By Omar Bah
Finance Minister Seedy Keita on Monday informed the National Assembly that the ministries of health, foreign affairs, interior and basic education have jointly expended D954 million on personal emoluments and interest payments.
Addressing lawmakers on the implementation and monitoring of the annual budget, Minister Keita disclosed that while they were able to contain discretional expenditures, statutory expenditures such as personal emoluments and interest payment exceeded their annual budget due to unexpected increase both in wage bills and interest payments by 12% and 4% respectively.
He further stated that the total GLF expenditure stands at D20.4 billion compared to the annual budget of D20.3 billion, meaning the overall expenditure is beyond the budget for the year just.
“The overrun expenditure in personal emoluments can be attributed mainly to the following: Ministry of Basic Education – D470 million, Ministry of Foreign Affairs-D320 million, Ministry of Interior-D83 million and Ministry of Health-D81 million,” he said.
He said given the over performance of domestic resource mobilisation and budget support disbursements in December, the budget balance recorded a surplus of D1.5 billion.
The minister said the consolidated GLF revenue performance for the 2023 fiscal year indicates a positive outturn, reaching D21.9 billion compared to a budget of D19.7 billion, representing an over performance of 11%.
“The main drivers of this strong performance include an improvement in indirect tax collections due to an increase in VAT receipts on non-oil imports, nontax revenue and substantial realisation of program grants (budget support) received late December 2023.
“The reported domestic revenue performance for the 2023 fiscal year indicates a very impressive outturn, reaching D17.81 billion compared to a budget of D16.89 billion, representing an over performance of 5%,” he added.
He said the impressive performance is the results of better-than-expected outturn for international trade taxes, which registered a 29% growth, adding that the total revenue including program grants reached D21.9 billion compared to the D19.7 billion budgeted.
“By specific tax heads, import duty grew by 15%, whilst import VAT recorded a growth of 47%,” he said.
Minister Keita said non-tax revenue performed 48% more than expected as results of an improved revenue collection of customs and excise duties by GRA, adding that the capital revenue also performed more than expected by D701 million, which is attributed to the sale of Mega Bank.
“Revenue from VAT on oil and non-oil imports has exceeded the budget by 220% and 122%, respectively.
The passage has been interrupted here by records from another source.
compound & theory & remark & Young's modulus (Y) [GPa] \\
\hline
non-crystalline In$_2$O$_3$-MgO-ZnO (39.2 mol% MgO and 21 mol% ZnO, balance In$_2$O$_3$) & ML-r2SCAN+rVV10 & a learned potential made the glass & 111 \\
amorphous Ti46Si44Ge10 oxide & ML-r2SCAN+rVV10 & a learned potential made the glass & 71 \\
non-crystalline In$_{10}$S$_{70}$Sn$_7$Te$_{13}$ & ML-r2SCAN+rVV10 & a learned potential made the glass & 21 \\
amorphous Ge25Sb6Te36Se33 & ML-r2SCAN+rVV10 & a learned potential made the glass & 18 \\
non-crystalline La$_2$O$_3$-Ta$_2$O$_5$-B$_2$O$_3$ (48 mol% La$_2$O$_3$ and 3 mol% B$_2$O$_3$, balance Ta$_2$O$_5$) & ML-r2SCAN+rVV10 & a learned potential made the glass & 84 \\
non-crystalline TiO$_2$-ZrO$_2$-SnO$_2$-Ga$_2$O$_3$ (30.1 mol% ZrO$_2$, 26.9 mol% SnO$_2$ and 3.6 mol% Ga$_2$O$_3$, balance TiO$_2$) & ML-r2SCAN+rVV10 & a learned potential made the glass & 127 \\
non-crystalline In$_{0.82}$Ga$_{0.12}$Sn$_{0.06}$O$_{1.53}$ & ML-r2SCAN+rVV10 & a learned potential made the glass & 111 \\
amorphous Fe37Ni34B29 & ML-DFT (r2SCAN) & a learned potential made the glass; the modulus is about 15% above a fully relaxed glass's & 173 \\
amorphous Cu45Al28Bi27 oxide & ML-r2SCAN+rVV10 & a learned potential made the glass & 70 \\
non-crystalline Ta$_2$O$_5$-doped SrO (19.8 mol% Ta$_2$O$_5$) & ML-r2SCAN+rVV10 & a learned potential made the glass & 61 \\
amorphous N31Si69 at 2.099 g/cm³ & ML-r2SCAN+rVV10 & a learned potential made the glass & 104 \\
non-crystalline Si$_{0.48}$Al$_{0.2}$Ca$_{0.19}$B$_{0.13}$O$_x$N$_y$ (N/(N+O) = 0.3) & ML-r2SCAN+rVV10 & a learned potential made the glass & 103 \\
non-crystalline Si$_{0.26}$B$_{0.45}$N$_{0.29}$ (2.272 g/cc) & ML-r2SCAN+rVV10 & a learned potential made the glass & 159 \\
amorphous Si62Al38 oxynitride with 42% N & ML-r2SCAN+rVV10 & a learned potential made the glass & 165 \\
non-crystalline Ga$_{26}$Se$_{43}$Te$_{31}$ & ML-r2SCAN+rVV10 & a learned potential made the glass & 24 \\
amorphous Ni72Nb22Lu6 oxide & ML-r2SCAN+rVV10 & a learned potential made the glass & 101 \\
non-crystalline ZnO-Ga$_2$O$_3$-Al$_2$O$_3$-SiO$_2$ (17 mol% Ga$_2$O$_3$, 11.3 mol% SiO$_2$ and 8.8 mol% Al$_2$O$_3$, balance ZnO) & ML-r2SCAN+rVV10 & a learned potential made the glass & 96 \\
amorphous Sn45Se45P10 oxide & ML-r2SCAN+rVV10 & a learned potential made the glass & 60 \\
non-crystalline Zn$_{0.76}$Hf$_{0.24}$O$_{1.24}$ & ML-r2SCAN+rVV10 & a learned potential made the glass & 101 \\
amorphous Si72Zr15Ni13 oxide & ML-r2SCAN+rVV10 & a learned potential made the glass & 68 \\
amorphous Ge34Sb20Se28Te18 & ML-r2SCAN+rVV10 & a learned potential made the glass & 28 \\
non-crystalline Bi$_{0.91}$Zr$_{0.09}$O$_{1.545}$ & ML-r2SCAN+rVV10 & a learned potential made the glass & 44 \\
non-crystalline SiO$_2$-B$_2$O$_3$-La$_2$O$_3$-Y$_2$O$_3$ (15.7 mol% B$_2$O$_3$, 8.5 mol% La$_2$O$_3$ and 6.5 mol% Y$_2$O$_3$, balance SiO$_2$) & ML-r2SCAN+rVV10 & a learned potential made the glass & 62 \\
non-crystalline Zr$_{0.4}$Ga$_{0.32}$Hf$_{0.28}$O$_x$N$_y$ (N/(N+O) = 0.92) & ML-r2SCAN+rVV10 & a learned potential made the glass & 153 \\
Within ML-r²SCAN shifted to the HSE06 gap, YCaB5O10 (space group P2_1/c, No. 14) is found to have a n at 589 nm of 1.69.
Within ML-r²SCAN+U shifted to the HSE06 gap, BaMn2Fe4O11 (barium manganese iron oxide) (space group R3m, No. 160) is found to have a n at 589 nm of 2.53.
Within ML-r²SCAN shifted to the HSE06 gap, Bi2GaSbO7 (space group Imma, No. 74) is found to have a n at 589 nm of 2.35.
Cd3GeO2F6 (space group P-3m1, No. 164) was studied in ML-r²SCAN+rVV10 shifted to the HSE06 gap, where its n at 589 nm equals 1.65.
Compound  Space group  Method  Incompressibility [GPa]
VB2Mo4C3  P63/mmc  ML-DFT (r2SCAN)  335
CdAl7V8O31F  Pm  ML-DFT (r2SCAN)  94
| compound | space group | method | electron effective mass [m_0] |
|---|---|---|---|
| orthorhombic Sr4ScZn2Mo2W2N13 | #59 | ML-r2SCAN | 1.17 |
| orthorhombic RbNb4Br11 | #51 | ML-r²SCAN+rVV10 | 2.9 |
| monoclinic Ag2ZnGeSeS3 | #8 | ML-r²SCAN+rVV10, without spin-orbit coupling, over all directions | 0.166 |
| orthorhombic SrFeBiAsO8 | #17 | ML-r²SCAN+U | 1.76 |
| trigonal Rb2Sc2Ga2O7 | #162 | ML-r2SCAN | 0.50 |
| orthorhombic Ga3ONTe2 | #62 | ML-r2SCAN | 0.255 |
| monoclinic Ba2RuO2Se2 | #12 | ML-r2SCAN | 1.27 |
| YCuOTe | Pmmn | ML-r2SCAN | 1.11 |
| rhombohedral KAcS2 | #166 | ML-r²SCAN+rVV10 | 0.61 |
| CsRbMoSe4 | P21/m | ML-r²SCAN+rVV10 | 1.48 |
| monoclinic LaTiO3Cl | #12 | ML-r2SCAN | 7.8 |
| Sr2O(CN2) | Pnma | ML-r2SCAN | 0.95 |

# Machine-learning estimates for materials that may not exist (not first-principles results)

[ML-DFT-HSE06] BeZn2GeP2Se2 [P-4m2]: electronic dielectric constant = 7.57
[ML-DFT-HSE06] Tl2SnS3 [P-1]: electronic dielectric constant = 6.78
[ML-DFT-HSE06] Tl3Sc5O12 [P1, #1]: electronic dielectric constant = 4.64
[ML-DFT-HSE06] FeS (ferrous sulfide) [Fmmm, #69]: electronic dielectric constant = 7.67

Predictions of a model fitted to DFT for materials that may not exist (not first-principles results)

We ran ML-r²SCAN+rVV10 on the Hg2CdTe2S (310) surface in Cmc21 and found that its E_surf is 0.3 J m⁻². When the (10-13) surface of SnV2Br6 in P321 is calculated with ML-r²SCAN+rVV10, the E_surf is 0.3 J m⁻².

Likewise, Ni2.85Cd0.15N0.98O0.05 possesses an ML-estimated bulk modulus of 232 GPa.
Machine-learning estimates for real and hypothetical materials (not simulated directly).

Task: estimate the ML-r2SCAN+U+rVV10 result for triclinic SnMn2CsBr8 (P1, triclinic).
Answer: formation energy with spin-orbit coupling -1.1 eV/atom

Task: estimate the ML-r²SCAN result for a-FeTiSi (atomic ratio Fe:Ti:Si = 54:41:5) (remark: a learned potential made the glass).
Answer: mean coordination 12

Task: estimate the ML-r²SCAN result for cubic Sn2K2O3 (I213, cubic).
Answer: largest shear thickness coupling k2 0 %

Q: What does ML-r²SCAN give for orthorhombic Sc4PTe3 (Cmmm, orthorhombic)?
A: The highest phonon frequency is 335 cm-1.

Task: estimate the ML-r²SCAN result for Co9Ir9InPdAl16 (Pmmm).
Answer: largest atomic moment 1.2 μB

Q: What does ML-r2SCAN+rVV10 give for tetragonal BaSr2SbN (P4/mmm, tetragonal)?
A: The hole mass (in the ab plane) is 0.29 m_e.

Q: What does ML-r²SCAN give for Mg2PdCr (P-42c)?
A: The least unscreened plasma energy over polarisations is 3.3 eV.

Task: estimate the ML-r2SCAN+rVV10 shifted to the HSE06 gap result for tetragonal Sr2KCl5 (I4/mcm, tetragonal).
Answer: refractive index at 589 nm 1.7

According to ML-DFT-r2SCAN, the (101̄2) facet of ThMoAl (P6₃/mmc, #194) has a WF of 3.54 eV. According to ML-DFT-r2SCAN, the (100) facet of Sb₄TeS₂ (C2, #5) has a WF of 4.56 eV. At the ML-DFT-r2SCAN level, the (0001) facet of Zr₁₂CoC₈Zn₈ (R3̄m, #166) shows a WF of 4.32 eV. According to ML-DFT-r2SCAN, the (001) surface of Zr2V2C5 (I41/a) has a WF of 4.19 eV.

Properties predicted by machine learning for real and hypothetical materials (not calculations).

Calculations on amorphous Ge18Ga14Se42S26 with ML-hybrid DFT (HSE06) (remark: a learned potential made the glass) yield a predicted bandgap without tail states of 2.35 eV.
Calculations on amorphous Si72In15Sc13 oxide with ML-hybrid DFT (HSE06) (remark: a learned potential made the glass) yield a predicted band gap including tail states of 5.30 eV.
With ML-DFT (r2SCAN), we obtain for amorphous Si89Y11 oxynitride with 15% N (remark: a learned potential made the glass) a predicted band gap including tail states of 3.88 eV.
With ML-DFT (r2SCAN), we obtain for amorphous Ca58Sb42 oxynitride with 40% N (remark: a learned potential made the glass) a predicted band gap including tail states of 2.21 eV.
With ML-r2SCAN+D3, we obtain for amorphous Ga29S30Se41 (remark: a learned potential made the glass) a predicted bandgap without tail states of 1.65 eV.
Calculations on amorphous Si65Y24Sc11 oxynitride with 15% N with ML-DFT (r2SCAN) (remark: a learned potential made the glass) yield a predicted band gap including tail states of 3.78 eV.
Calculations on amorphous Al60La23Si17 oxide with ML-hybrid DFT (HSE06) (remark: a learned potential made the glass) yield a predicted band gap including tail states of 5.45 eV.
With ML-DFT (r2SCAN), we obtain for amorphous Si93Y7 oxide (remark: a learned potential made the glass) a predicted band gap including tail states of 5.12 eV.
Calculations on a-Se62Si25Te10Sb3 with ML-hybrid DFT (HSE06) (remark: a learned potential made the glass) yield a predicted bandgap without tail states of 2.46 eV.
With ML-DFT (r2SCAN), we obtain for a-SiO2-La2O3-MgO (molar ratio 54.2:20.5:25.3) (remark: a learned potential made the glass) a predicted band gap including tail states of 4.46 eV.
Calculations on a-Te31S26Si18Ge17Ga8 with ML-hybrid DFT (HSE06) (remark: a learned potential made the glass) yield a predicted bandgap without tail states of 1.89 eV.
Calculations on a-S91Ge6As3 with ML-hybrid DFT (HSE06) (remark: a learned potential made the glass) yield a predicted bandgap without tail states of 3.24 eV.
With ML-r2SCAN+D3, we obtain for a-As37Se34Te17Si12 (remark: a learned potential made the glass) a predicted bandgap without tail states of 1.53 eV.
With ML-r2SCAN+D3, we obtain for a-Te65Ge20Si8As7 (remark: a learned potential made the glass) a predicted bandgap without tail states of 1.01 eV.
Calculations on amorphous Mg72S22Ti6 oxynitride with 14% N with ML-DFT (r2SCAN) (remark: a learned potential made the glass) yield a predicted band gap including tail states of 2.94 eV.
Calculations on amorphous Y2O3-doped Al2O3 (21 mol% Y2O3) with ML-hybrid DFT (HSE06) (remark: a learned potential made the glass) yield a predicted band gap including tail states of 5.25 eV.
# Machine-learning estimates for materials that may not exist

[ML-HSE06] Sr2CaC6O6N6 [R-3], (0001) surface, from the bulk band edges: ionization energy = 7.0 eV
[ML-r2SCAN+rVV10] melt-quenched amorphous Fe₄₇Cr₂₃B₁₇H₁₃ (density 2.275 g/cm³) (remark: a learned potential made the glass): Young's modulus = 190 GPa
[ML-r2SCAN+rVV10] melt-quenched amorphous (TiO₂)₀.₇₈₈(Al₂O₃)₀.₁₀₉(Ta₂O₅)₀.₁₀₃ (remark: a learned potential made the glass): formation energy = -3.2 eV/atom
[ML-HSE06] TaAuAg₂Te₄ [P4̄2m]: electronic permittivity = 7.0
[ML-r2SCAN+rVV10] amorphous Al46Zr24La23Hf7 oxide (remark: a learned potential made the glass): density = 5.1 g/cm³
[ML-r2SCAN+rVV10] (0001)-oriented ZrTl₃Sb₃S₈ surface [R3̄m]: ionization energy = 4.2 eV
[ML-r2SCAN+rVV10 with HSE06 band edges] Cmcm InVO4(010) on Cmce Ba2PdF6(100): valence offset (film less substrate) = -0.6 eV
[ML-r2SCAN] (103)-oriented W₂LaO₇ surface [I4/mmm]: adsorption energy of F by r2SCAN = -1.7 eV
[ML-r2SCAN] melt-quenched amorphous Si₀.₉₇Sc₀.₀₃O₁.₁₄₂N₀.₅₆₂ (remark: a learned potential made the glass): formation energy = -2.2 eV/atom
[ML-r2SCAN] STe [P4₂/mmc]: plasma frequency = 6.0 eV
[ML-HSE06 with spin–orbit coupling] junction between AlₓGa₁₋ₓN (x = 0.9375) and In₀.₁₂₅Al₀.₆₂₅Ga₀.₂₅N, strained to GaN (0001) (remark: this method failed a lab check): hole barrier from the first layer into the second = -0.2 eV
[ML-r2SCAN] Zn₂Ru₃Y₂ [C2/m]: predicted band gap = 0.0 eV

Total VAT on imports amounted to D3.4 billion, which is D1.1 billion more than its budget. This growth is the outcome of increase efficiency in tax administration from the deployment of a more enhanced custom system Asycuda World and the systematic reduction of fuel subsidy in 2023. Non-tax revenue recorded an overperformance of 31%, reaching D3.89 billion in 2023, compared to a budget of D2.97 billion. With non-tax revenue from MDAs growing by 2% against the budgetary target of D2.13 billion compared to an actual outturn of D2.18 billion,” Minister Keita reported.
He highlighted that non-tax revenue from GRA grew by 104%, reaching D1.72 billion against a budget of D841.4 million.
“This growth is on account of impressive performance from customs processing fees and fuel levy,” he disclosed.
He said budget support has exceeded by 48%, attributable to the good performance in the December disbursement of budget support amounting to D4,085 million.